**WHAT IS REQUIRED**
Set down all of the data again, character for character.

**SUPPLIED DATA**

----------

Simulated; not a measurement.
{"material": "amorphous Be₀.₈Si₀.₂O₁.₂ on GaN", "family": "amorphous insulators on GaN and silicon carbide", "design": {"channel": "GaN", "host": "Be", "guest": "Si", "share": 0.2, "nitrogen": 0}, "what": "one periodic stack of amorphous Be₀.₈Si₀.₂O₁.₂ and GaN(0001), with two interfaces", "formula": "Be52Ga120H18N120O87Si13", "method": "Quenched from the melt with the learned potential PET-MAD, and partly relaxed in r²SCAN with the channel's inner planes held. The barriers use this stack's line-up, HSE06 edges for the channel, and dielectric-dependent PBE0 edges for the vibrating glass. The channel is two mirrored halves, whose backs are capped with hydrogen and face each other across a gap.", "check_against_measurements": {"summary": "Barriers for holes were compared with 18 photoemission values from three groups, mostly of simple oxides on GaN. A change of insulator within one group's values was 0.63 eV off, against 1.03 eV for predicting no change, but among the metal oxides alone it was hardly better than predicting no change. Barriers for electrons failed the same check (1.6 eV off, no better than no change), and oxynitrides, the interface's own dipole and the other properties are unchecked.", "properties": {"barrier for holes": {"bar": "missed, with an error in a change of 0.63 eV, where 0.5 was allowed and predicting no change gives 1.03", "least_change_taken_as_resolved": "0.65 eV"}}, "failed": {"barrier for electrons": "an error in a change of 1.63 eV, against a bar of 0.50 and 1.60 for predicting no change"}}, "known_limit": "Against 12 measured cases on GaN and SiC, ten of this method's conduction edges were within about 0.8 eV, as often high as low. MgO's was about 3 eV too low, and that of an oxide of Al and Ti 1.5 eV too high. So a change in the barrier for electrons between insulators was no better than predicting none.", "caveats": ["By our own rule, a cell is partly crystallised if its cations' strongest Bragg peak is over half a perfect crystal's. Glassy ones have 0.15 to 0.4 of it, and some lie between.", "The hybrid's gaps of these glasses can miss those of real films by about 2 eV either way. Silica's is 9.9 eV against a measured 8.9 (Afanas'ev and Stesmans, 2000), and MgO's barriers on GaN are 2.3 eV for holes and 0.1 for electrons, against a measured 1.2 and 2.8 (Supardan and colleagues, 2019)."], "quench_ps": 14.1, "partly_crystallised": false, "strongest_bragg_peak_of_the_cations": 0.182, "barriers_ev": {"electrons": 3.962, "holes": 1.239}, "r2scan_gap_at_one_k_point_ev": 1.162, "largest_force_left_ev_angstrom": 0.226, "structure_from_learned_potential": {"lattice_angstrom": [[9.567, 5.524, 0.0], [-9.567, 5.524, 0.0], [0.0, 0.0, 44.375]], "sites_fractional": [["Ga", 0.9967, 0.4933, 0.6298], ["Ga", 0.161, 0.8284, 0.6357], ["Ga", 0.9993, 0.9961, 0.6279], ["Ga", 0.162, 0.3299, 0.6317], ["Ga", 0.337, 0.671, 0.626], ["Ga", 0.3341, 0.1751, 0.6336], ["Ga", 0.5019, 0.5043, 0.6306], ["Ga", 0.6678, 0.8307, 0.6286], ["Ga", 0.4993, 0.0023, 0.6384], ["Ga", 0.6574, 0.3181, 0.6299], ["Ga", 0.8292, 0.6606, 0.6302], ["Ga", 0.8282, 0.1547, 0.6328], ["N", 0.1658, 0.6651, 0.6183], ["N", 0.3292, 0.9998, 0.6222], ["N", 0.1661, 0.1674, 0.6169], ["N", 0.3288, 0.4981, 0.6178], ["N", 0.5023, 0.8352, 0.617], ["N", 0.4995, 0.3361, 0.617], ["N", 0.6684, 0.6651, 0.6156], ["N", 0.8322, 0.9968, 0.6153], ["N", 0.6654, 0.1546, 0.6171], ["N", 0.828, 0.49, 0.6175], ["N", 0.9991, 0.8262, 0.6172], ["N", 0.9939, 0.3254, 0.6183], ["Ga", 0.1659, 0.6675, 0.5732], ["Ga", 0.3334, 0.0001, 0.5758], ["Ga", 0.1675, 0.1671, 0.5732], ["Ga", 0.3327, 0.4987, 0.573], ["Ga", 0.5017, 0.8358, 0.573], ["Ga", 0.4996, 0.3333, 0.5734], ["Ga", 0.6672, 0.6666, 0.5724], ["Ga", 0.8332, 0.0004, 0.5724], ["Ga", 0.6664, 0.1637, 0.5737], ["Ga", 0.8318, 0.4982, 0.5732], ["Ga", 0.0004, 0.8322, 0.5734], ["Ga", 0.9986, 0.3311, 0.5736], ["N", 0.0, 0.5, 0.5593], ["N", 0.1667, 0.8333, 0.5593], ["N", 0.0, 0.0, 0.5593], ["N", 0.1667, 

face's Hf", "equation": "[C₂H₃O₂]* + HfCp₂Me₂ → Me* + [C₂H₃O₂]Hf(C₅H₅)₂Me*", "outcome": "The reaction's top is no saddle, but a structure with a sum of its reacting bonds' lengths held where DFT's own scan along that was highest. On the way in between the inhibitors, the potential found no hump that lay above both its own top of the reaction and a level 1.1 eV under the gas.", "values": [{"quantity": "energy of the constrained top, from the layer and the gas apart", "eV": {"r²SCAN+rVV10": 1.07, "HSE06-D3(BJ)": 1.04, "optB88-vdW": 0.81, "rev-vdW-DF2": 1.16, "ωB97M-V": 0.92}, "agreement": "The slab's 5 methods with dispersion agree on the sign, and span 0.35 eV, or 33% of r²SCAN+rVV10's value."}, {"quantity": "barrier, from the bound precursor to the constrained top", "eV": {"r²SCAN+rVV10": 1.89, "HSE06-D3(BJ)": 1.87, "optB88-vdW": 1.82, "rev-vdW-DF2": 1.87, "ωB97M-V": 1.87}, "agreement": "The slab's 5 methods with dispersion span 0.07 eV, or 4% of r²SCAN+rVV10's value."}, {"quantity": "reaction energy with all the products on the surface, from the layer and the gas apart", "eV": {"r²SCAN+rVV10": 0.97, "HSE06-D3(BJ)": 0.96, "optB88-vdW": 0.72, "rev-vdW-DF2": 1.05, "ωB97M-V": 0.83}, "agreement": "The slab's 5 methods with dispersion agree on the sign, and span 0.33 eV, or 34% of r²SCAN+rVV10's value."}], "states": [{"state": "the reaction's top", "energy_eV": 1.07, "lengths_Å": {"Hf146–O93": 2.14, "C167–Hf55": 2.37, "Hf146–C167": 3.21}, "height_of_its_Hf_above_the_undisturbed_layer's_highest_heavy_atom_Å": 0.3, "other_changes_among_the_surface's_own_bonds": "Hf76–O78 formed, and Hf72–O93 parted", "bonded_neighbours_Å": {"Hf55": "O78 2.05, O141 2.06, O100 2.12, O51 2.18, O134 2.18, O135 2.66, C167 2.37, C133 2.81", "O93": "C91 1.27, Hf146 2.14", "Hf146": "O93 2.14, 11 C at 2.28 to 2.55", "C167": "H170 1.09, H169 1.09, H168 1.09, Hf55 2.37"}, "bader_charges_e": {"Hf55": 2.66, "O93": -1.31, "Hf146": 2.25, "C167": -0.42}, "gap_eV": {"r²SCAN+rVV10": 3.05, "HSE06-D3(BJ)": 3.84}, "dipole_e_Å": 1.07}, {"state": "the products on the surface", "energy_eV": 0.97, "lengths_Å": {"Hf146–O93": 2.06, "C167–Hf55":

----------

**TASK SOLUTION**
Simulated; not a measurement.
{"material": "amorphous Be₀.₈Si₀.₂O₁.₂ on GaN", "family": "amorphous insulators on GaN and silicon carbide", "design": {"channel": "GaN", "host": "Be", "guest": "Si", "share": 0.2, "nitrogen": 0}, "what": "one periodic stack of amorphous Be₀.₈Si₀.₂O₁.₂ and GaN(0001), with two interfaces", "formula": "Be52Ga120H18N120O87Si13", "method": "Quenched from the melt with the learned potential PET-MAD, and partly relaxed in r²SCAN with the channel's inner planes held. The barriers use this stack's line-up, HSE06 edges for the channel, and dielectric-dependent PBE0 edges for the vibrating glass. The channel is two mirrored halves, whose backs are capped with hydrogen and face each other across a gap.", "check_against_measurements": {"summary": "Barriers for holes were compared with 18 photoemission values from three groups, mostly of simple oxides on GaN. A change of insulator within one group's values was 0.63 eV off, against 1.03 eV for predicting no change, but among the metal oxides alone it was hardly better than predicting no change. Barriers for electrons failed the same check (1.6 eV off, no better than no change), and oxynitrides, the interface's own dipole and the other properties are unchecked.", "properties": {"barrier for holes": {"bar": "missed, with an error in a change of 0.63 eV, where 0.5 was allowed and predicting no change gives 1.03", "least_change_taken_as_resolved": "0.65 eV"}}, "failed": {"barrier for electrons": "an error in a change of 1.63 eV, against a bar of 0.50 and 1.60 for predicting no change"}}, "known_limit": "Against 12 measured cases on GaN and SiC, ten of this method's conduction edges were within about 0.8 eV, as often high as low. MgO's was about 3 eV too low, and that of an oxide of Al and Ti 1.5 eV too high. So a change in the barrier for electrons between insulators was no better than predicting none.", "caveats": ["By our own rule, a cell is partly crystallised if its cations' strongest Bragg peak is over half a perfect crystal's. Glassy ones have 0.15 to 0.4 of it, and some lie between.", "The hybrid's gaps of these glasses can miss those of real films by about 2 eV either way. Silica's is 9.9 eV against a measured 8.9 (Afanas'ev and Stesmans, 2000), and MgO's barriers on GaN are 2.3 eV for holes and 0.1 for electrons, against a measured 1.2 and 2.8 (Supardan and colleagues, 2019)."], "quench_ps": 14.1, "partly_crystallised": false, "strongest_bragg_peak_of_the_cations": 0.182, "barriers_ev": {"electrons": 3.962, "holes": 1.239}, "r2scan_gap_at_one_k_point_ev": 1.162, "largest_force_left_ev_angstrom": 0.226, "structure_from_learned_potential": {"lattice_angstrom": [[9.567, 5.524, 0.0], [-9.567, 5.524, 0.0], [0.0, 0.0, 44.375]], "sites_fractional": [["Ga", 0.9967, 0.4933, 0.6298], ["Ga", 0.161, 0.8284, 0.6357], ["Ga", 0.9993, 0.9961, 0.6279], ["Ga", 0.162, 0.3299, 0.6317], ["Ga", 0.337, 0.671, 0.626], ["Ga", 0.3341, 0.1751, 0.6336], ["Ga", 0.5019, 0.5043, 0.6306], ["Ga", 0.6678, 0.8307, 0.6286], ["Ga", 0.4993, 0.0023, 0.6384], ["Ga", 0.6574, 0.3181, 0.6299], ["Ga", 0.8292, 0.6606, 0.6302], ["Ga", 0.8282, 0.1547, 0.6328], ["N", 0.1658, 0.6651, 0.6183], ["N", 0.3292, 0.9998, 0.6222], ["N", 0.1661, 0.1674, 0.6169], ["N", 0.3288, 0.4981, 0.6178], ["N", 0.5023, 0.8352, 0.617], ["N", 0.4995, 0.3361, 0.617], ["N", 0.6684, 0.6651, 0.6156], ["N", 0.8322, 0.9968, 0.6153], ["N", 0.6654, 0.1546, 0.6171], ["N", 0.828, 0.49, 0.6175], ["N", 0.9991, 0.8262, 0.6172], ["N", 0.9939, 0.3254, 0.6183], ["Ga", 0.1659, 0.6675, 0.5732], ["Ga", 0.3334, 0.0001, 0.5758], ["Ga", 0.1675, 0.1671, 0.5732], ["Ga", 0.3327, 0.4987, 0.573], ["Ga", 0.5017, 0.8358, 0.573], ["Ga", 0.4996, 0.3333, 0.5734], ["Ga", 0.6672, 0.6666, 0.5724], ["Ga", 0.8332, 0.0004, 0.5724], ["Ga", 0.6664, 0.1637, 0.5737], ["Ga", 0.8318, 0.4982, 0.5732], ["Ga", 0.0004, 0.8322, 0.5734], ["Ga", 0.9986, 0.3311, 0.5736], ["N", 0.0, 0.5, 0.5593], ["N", 0.1667, 0.8333, 0.5593], ["N", 0.0, 0.0, 0.5593], ["N", 0.1667, 

face's Hf", "equation": "[C₂H₃O₂]* + HfCp₂Me₂ → Me* + [C₂H₃O₂]Hf(C₅H₅)₂Me*", "outcome": "The reaction's top is no saddle, but a structure with a sum of its reacting bonds' lengths held where DFT's own scan along that was highest. On the way in between the inhibitors, the potential found no hump that lay above both its own top of the reaction and a level 1.1 eV under the gas.", "values": [{"quantity": "energy of the constrained top, from the layer and the gas apart", "eV": {"r²SCAN+rVV10": 1.07, "HSE06-D3(BJ)": 1.04, "optB88-vdW": 0.81, "rev-vdW-DF2": 1.16, "ωB97M-V": 0.92}, "agreement": "The slab's 5 methods with dispersion agree on the sign, and span 0.35 eV, or 33% of r²SCAN+rVV10's value."}, {"quantity": "barrier, from the bound precursor to the constrained top", "eV": {"r²SCAN+rVV10": 1.89, "HSE06-D3(BJ)": 1.87, "optB88-vdW": 1.82, "rev-vdW-DF2": 1.87, "ωB97M-V": 1.87}, "agreement": "The slab's 5 methods with dispersion span 0.07 eV, or 4% of r²SCAN+rVV10's value."}, {"quantity": "reaction energy with all the products on the surface, from the layer and the gas apart", "eV": {"r²SCAN+rVV10": 0.97, "HSE06-D3(BJ)": 0.96, "optB88-vdW": 0.72, "rev-vdW-DF2": 1.05, "ωB97M-V": 0.83}, "agreement": "The slab's 5 methods with dispersion agree on the sign, and span 0.33 eV, or 34% of r²SCAN+rVV10's value."}], "states": [{"state": "the reaction's top", "energy_eV": 1.07, "lengths_Å": {"Hf146–O93": 2.14, "C167–Hf55": 2.37, "Hf146–C167": 3.21}, "height_of_its_Hf_above_the_undisturbed_layer's_highest_heavy_atom_Å": 0.3, "other_changes_among_the_surface's_own_bonds": "Hf76–O78 formed, and Hf72–O93 parted", "bonded_neighbours_Å": {"Hf55": "O78 2.05, O141 2.06, O100 2.12, O51 2.18, O134 2.18, O135 2.66, C167 2.37, C133 2.81", "O93": "C91 1.27, Hf146 2.14", "Hf146": "O93 2.14, 11 C at 2.28 to 2.55", "C167": "H170 1.09, H169 1.09, H168 1.09, Hf55 2.37"}, "bader_charges_e": {"Hf55": 2.66, "O93": -1.31, "Hf146": 2.25, "C167": -0.42}, "gap_eV": {"r²SCAN+rVV10": 3.05, "HSE06-D3(BJ)": 3.84}, "dipole_e_Å": 1.07}, {"state": "the products on the surface", "energy_eV": 0.97, "lengths_Å": {"Hf146–O93": 2.06, "C167–Hf55":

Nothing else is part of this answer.